» **WORK ORDER**: Below is a listing; repeat exactly the lines from the one containing "According to PBE0-D3(BJ), the gas-phase reaction Zr(vinyl)4" to the one containing "According to ωB97M(2)//PBE0-D3(BJ), the", both included.

» **DATA PROVIDED**:

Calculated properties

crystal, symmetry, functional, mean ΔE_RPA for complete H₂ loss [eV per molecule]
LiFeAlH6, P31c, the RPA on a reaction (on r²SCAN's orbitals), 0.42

==

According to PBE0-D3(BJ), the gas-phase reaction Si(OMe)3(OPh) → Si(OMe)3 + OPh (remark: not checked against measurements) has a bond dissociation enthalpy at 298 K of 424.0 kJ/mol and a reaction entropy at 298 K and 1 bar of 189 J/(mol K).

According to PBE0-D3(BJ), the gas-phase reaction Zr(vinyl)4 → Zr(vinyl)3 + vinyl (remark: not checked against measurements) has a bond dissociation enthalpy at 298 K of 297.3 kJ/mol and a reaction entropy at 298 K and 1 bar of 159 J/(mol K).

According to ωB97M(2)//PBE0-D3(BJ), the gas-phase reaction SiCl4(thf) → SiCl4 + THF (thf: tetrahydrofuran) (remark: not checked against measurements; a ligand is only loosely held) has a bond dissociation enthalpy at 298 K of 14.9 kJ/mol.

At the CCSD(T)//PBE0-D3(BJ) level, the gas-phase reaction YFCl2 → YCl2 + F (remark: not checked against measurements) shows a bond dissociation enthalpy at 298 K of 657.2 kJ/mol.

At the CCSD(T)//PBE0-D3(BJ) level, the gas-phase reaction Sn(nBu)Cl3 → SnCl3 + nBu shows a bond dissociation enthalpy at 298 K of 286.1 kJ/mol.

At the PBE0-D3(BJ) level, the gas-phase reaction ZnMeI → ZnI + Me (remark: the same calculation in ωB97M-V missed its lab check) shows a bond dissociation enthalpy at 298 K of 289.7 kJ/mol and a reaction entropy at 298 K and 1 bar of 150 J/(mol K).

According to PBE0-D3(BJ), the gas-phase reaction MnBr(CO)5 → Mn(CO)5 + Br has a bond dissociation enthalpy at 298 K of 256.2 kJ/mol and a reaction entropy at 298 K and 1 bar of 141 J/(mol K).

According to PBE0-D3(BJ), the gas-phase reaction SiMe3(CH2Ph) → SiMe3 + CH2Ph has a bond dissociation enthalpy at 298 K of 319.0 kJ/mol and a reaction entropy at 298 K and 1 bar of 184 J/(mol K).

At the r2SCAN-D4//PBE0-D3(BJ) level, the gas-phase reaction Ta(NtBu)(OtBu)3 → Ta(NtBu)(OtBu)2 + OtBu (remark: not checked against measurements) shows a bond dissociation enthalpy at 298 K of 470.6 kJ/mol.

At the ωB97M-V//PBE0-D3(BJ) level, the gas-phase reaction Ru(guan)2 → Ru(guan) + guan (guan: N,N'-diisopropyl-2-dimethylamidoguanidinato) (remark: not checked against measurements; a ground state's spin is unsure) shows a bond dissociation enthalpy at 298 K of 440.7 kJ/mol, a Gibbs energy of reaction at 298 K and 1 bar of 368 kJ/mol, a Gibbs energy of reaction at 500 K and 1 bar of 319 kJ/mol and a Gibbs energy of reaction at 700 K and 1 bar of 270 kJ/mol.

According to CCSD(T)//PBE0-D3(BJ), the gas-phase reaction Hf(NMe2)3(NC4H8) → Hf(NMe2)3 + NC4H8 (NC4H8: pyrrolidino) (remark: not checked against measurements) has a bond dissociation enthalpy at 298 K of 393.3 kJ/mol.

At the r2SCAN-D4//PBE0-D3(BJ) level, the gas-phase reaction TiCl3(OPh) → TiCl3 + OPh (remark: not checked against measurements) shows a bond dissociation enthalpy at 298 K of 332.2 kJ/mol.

==

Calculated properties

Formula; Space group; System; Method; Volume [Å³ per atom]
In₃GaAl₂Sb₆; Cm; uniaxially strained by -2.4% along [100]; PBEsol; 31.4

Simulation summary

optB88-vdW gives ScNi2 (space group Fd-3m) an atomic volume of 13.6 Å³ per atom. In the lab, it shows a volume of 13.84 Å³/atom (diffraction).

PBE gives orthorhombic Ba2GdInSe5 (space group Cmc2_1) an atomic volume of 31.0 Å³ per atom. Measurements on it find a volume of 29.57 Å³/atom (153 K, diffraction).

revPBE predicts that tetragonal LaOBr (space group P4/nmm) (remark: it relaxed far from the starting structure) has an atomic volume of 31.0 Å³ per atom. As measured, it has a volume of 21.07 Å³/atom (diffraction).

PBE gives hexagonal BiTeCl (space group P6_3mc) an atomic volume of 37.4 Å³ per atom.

» **WRITTEN SOLUTION**:
According to PBE0-D3(BJ), the gas-phase reaction Zr(vinyl)4 → Zr(vinyl)3 + vinyl (remark: not checked against measurements) has a bond dissociation enthalpy at 298 K of 297.3 kJ/mol and a reaction entropy at 298 K and 1 bar of 159 J/(mol K).

According to ωB97M(2)//PBE0-D3(BJ), the gas-phase reaction SiCl4(thf) → SiCl4 + THF (thf: tetrahydrofuran) (remark: not checked against measurements; a ligand is only loosely held) has a bond dissociation enthalpy at 298 K of 14.9 kJ/mol.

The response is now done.